A decent setup would require exclusion of humid air and recovery of the solvent. Probably best done under partial vacuum.

Re Acetone, see:
http://www.iupac.org/publications/pac/1986/pdf/5811x1535.pdf

Hoping the above was not too boring,

DerAlte

Xenoid - 27-10-2007 at 10:33

Quote:
Originally posted by DerAlte

Hoping the above was not too boring,

DerAlte


No, quite interesting!

I was flabbergast (great word) to read about the NaCl.2H20, I have never come across a reference to that before. Such unusual behaviour from such a simple household chemical. It reveals there is still much to be discovered, even by amateurs.

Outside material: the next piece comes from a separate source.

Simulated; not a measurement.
{"formula": "PdU2S4", "space_group": "Fdd2", "property": "a calculation that gave no result", "of": {"calculation": "a slab", "settings": {"faces": 3, "most_electrons": 3000, "hybrid_electrons": 1200, "states": true, "thickness": 12, "hybrid": true}, "face": "(1 2 1)", "cut": "1 of 2"}, "method": {"name": "a slab, for the crystal as relaxed in r²SCAN", "program": "dft"}, "notes": ["The remaining notes are on the crystal's structure and ground state.", "A partly filled 5f shell has several states in r²SCAN, and a calculation can end in one that is up to 0.1 eV per atom above the lowest, with another gap and another ranking of the magnetic orders.", "The ground state's moments on uranium are the spins alone, without the orbital moments that spin–orbit coupling brings. The real moments on uranium, and their order, may be quite different, or they may vanish.", "r²SCAN puts the filled 5f levels of uranium too high and the empty ones too low, so the real gap may be much wider than r²SCAN's.", "With spin–orbit coupling a gap in r²SCAN is usually too narrow, so it needn't be nearer the real one than the gap without.", "r²SCAN can choose the wrong magnetic order, or give one to a crystal that really has none."], "structure": {"cell": {"a": 10.788, "b": 13.202, "c": 8.473}, "sites": [["Pd", "8a", 0, 0, 0], ["U", "16b", 0.0452, 0.2255, 0.8902], ["S", "16b", 0.0295, 0.1258, 0.6029], ["S", "16b", 0.0828, 0.1388, 0.1846]], "relaxed_in": "r²SCAN", "starting_structure": "a measured one from the Crystallography Open Database"}, "ground_state": {"method": "r²SCAN", "program": "dft", "energy_above_hull_meV_per_atom": 0, "magnetic_order": "ferromagnetic"}, "notes_on_the_results": {"notes": ["The slab of (1 2 1) gave no values. A run needed more time or memory than it was given."]}, "run_times": {"this_calculation": ["The learned potential PET-OMat, first guess at the structure, which DFT may not use (14 atoms): 10 s on 4 vCPUs (AMD EPYC).", "The learned potential PET-OMat, screening and relaxations of candidate slabs, 4 runs (at most 96 atoms): from 46 s (1 face) to 3.9 min (13 faces) on 16 vCPUs (Intel Xeon), summing to 7.1 min.", "r²SCAN single point, 19 runs (spin-polarised): from 2.2 min (14 atoms, 120 k-points) to 60 min (84 atoms, 12 k-points, cell with vacuum) on 16 vCPUs (Intel Xeon), summing to 5.4 h.", "r²SCAN single point, 6 runs (spin-polarised): from 26 min (28 atoms, 385 k-points) to 84 min (112 atoms, 24 k-points, cell with vacuum) on 32 vCPUs (Intel Xeon), summing to 5.2 h.", "r²SCAN relaxation in a fixed cell, 7 runs (spin-polarised, cell with vacuum): from 6.3 min (56 atoms, 6 k-points, 9 steps) to 27 min (70 atoms, 8 k-points, 8 steps) on 16 vCPUs, summing to 2.1 h.", "r²SCAN relaxation in a fixed cell, 2 runs (spin-polarised, cell with vacuum): 25 min (84 atoms, 15 k-points, 6 steps) and 58 min (112 atoms, 12 k-points, 13 steps) on 32 vCPUs (Intel Xeon).", "r²SCAN single point with band energies (70 atoms, 42 k-points, bands at 14 k-points, spin-polarised, cell with vacuum): 33 min on 16 vCPUs (Intel Xeon).", "r²SCAN single point with band energies, 2 runs (14 atoms, bands at 1 k-point, spin-polarised): 51 s (3×3×3 k-mesh) and 82 s (75 k-points) on 4 vCPUs (Intel Xeon).", "HSE06 single point with band energies (14 atoms, 3×3×3 k-mesh, bands at 1 k-point, spin-polarised): 20 min on 16 vCPUs (AMD EPYC).", "PBEsol+U single point, 2 runs (14 atoms, 16 k-points, spin-polarised): 28 s to 3.7 min each on 4 vCPUs (AMD EPYC).", "PBEsol+U search for the lowest filling of the orbitals (14 atoms, 16 k-points, spin-polarised, light settings): 5.8 min on 4 vCPUs (AMD EPYC).", "HSE06 single point with band energies, with its SCF unconverged, 2 runs (14 atoms, 3×3×3 k-mesh, bands at 1 k-point, spin-polarised): 2.0 to 3.9 min each on 16 vCPUs (Intel Xeon).", "HSE06 single point, with its SCF unconverged, 2 runs (42 atoms, 6 k-points, spin-polarised, cell with vacuum): 14 to 17 min each on 16 vCPUs (Intel Xeon).", "HSE06 single point, with its SCF unconverged, 4 runs (6 k-points, spin-polarised, cell with vacuum): from 21 min (56 atoms) to 2.1 h (70 atoms) on 32 vCPUs (Intel Xeon), summing to 4.4 h.", "r²SCAN single point, with its SCF unconverged, 2 runs (112 atoms, 10 k-points, spin-polarised, cell with vacuum): 76 min to 2.8 h each on 32 vCPUs (Intel Xeon).", "r²SCAN single point, out of memory (112 atoms, 10 k-points, spin-polarised, cell with vacuum): 2 s on 32 vCPUs (Intel Xeon).", "Together these used 626 vCPU-hours."]}}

Re. KMnO4. I guess I should have tried acetone extraction and evaporation when I was making it by electrolysis. It would have resulted in a higher yield, but as you point out a decent recovery system is really required!

Regards, Xenoid

DerAlte - 27-10-2007 at 12:28

@ Xenoid

NaCl.2H2O might be completely unknown to today's amateurs but the old chemists in the 1800's knew all about it!

Re KMnO4, I don't think you would have had to use acetone to extract more KMnO4. You do not have the same problem, which is caused by the use of hypochlorite as an oxidant and the close solubility of KMnO4 and KCl03. In your process the likely products are remaining MnO2, NaOH, and nitrite probably reconverted to nitrate by anodic oxidation, as well as the desired KMnO4 and maybe some K2MnO4. Plus some NaCl and KCl from the added potassium salt. (Actually, of course, just a mixture of ions!)

Nitrite and nitrate are quite soluble. MnO2 can be filtered off. Evaporation and cooling to 0C should do the trick of depositing most of the permanganate.

I used commercial acetone solvent. It seemed pretty pure except for a bit of water. But, as I pointed out, it's hygroscopic. And it does not seem to be too stable with KMnO4 once there's water around, probably due to enol formation. To do it well is a bit of a chore. And even commercial acetone is nothing like as cheap as water (even if you are stupid enough to buy it in bottles!).